● EXERCISE
Isolate every line in the records below with "speed" in it.
==== RECORDS PROVIDED ====
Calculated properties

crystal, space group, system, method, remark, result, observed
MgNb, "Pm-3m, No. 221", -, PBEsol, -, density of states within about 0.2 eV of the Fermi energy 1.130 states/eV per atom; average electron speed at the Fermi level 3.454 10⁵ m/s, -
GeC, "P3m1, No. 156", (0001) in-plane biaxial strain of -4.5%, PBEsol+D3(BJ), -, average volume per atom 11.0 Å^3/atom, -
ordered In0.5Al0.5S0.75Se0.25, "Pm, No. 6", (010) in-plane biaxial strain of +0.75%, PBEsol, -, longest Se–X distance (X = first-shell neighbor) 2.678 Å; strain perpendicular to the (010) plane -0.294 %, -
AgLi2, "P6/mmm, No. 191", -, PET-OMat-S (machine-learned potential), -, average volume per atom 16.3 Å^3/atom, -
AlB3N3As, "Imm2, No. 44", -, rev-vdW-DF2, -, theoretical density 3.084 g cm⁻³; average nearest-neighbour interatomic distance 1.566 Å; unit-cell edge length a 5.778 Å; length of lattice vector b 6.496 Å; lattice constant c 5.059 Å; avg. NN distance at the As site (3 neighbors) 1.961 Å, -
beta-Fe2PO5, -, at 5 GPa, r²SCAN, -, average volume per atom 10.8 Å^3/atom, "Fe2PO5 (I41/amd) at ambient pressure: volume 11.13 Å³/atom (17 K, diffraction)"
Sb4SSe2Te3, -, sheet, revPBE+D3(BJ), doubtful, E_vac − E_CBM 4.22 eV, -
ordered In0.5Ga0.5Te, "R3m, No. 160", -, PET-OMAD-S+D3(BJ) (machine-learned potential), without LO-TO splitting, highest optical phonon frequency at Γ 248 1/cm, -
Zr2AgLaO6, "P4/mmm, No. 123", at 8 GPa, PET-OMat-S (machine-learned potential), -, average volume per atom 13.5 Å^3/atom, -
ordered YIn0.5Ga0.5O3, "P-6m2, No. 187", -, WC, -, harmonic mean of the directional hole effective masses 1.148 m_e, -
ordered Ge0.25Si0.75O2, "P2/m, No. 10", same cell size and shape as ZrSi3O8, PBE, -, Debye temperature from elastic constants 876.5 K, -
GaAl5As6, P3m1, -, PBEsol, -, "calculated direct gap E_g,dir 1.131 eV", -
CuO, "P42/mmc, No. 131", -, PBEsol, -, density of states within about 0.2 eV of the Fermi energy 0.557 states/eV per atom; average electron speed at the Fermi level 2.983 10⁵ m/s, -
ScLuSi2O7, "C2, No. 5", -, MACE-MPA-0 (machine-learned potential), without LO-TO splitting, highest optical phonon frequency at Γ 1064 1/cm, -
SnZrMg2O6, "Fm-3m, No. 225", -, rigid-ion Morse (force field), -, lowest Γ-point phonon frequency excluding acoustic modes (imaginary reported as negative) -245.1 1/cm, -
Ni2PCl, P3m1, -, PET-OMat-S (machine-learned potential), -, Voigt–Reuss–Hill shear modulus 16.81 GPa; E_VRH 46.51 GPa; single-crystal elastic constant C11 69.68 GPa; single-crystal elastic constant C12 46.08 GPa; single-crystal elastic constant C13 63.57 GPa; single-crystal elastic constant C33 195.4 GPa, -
====
● SOLUTION
MgNb, "Pm-3m, No. 221", -, PBEsol, -, density of states within about 0.2 eV of the Fermi energy 1.130 states/eV per atom; average electron speed at the Fermi level 3.454 10⁵ m/s, -
CuO, "P42/mmc, No. 131", -, PBEsol, -, density of states within about 0.2 eV of the Fermi energy 0.557 states/eV per atom; average electron speed at the Fermi level 2.983 10⁵ m/s, -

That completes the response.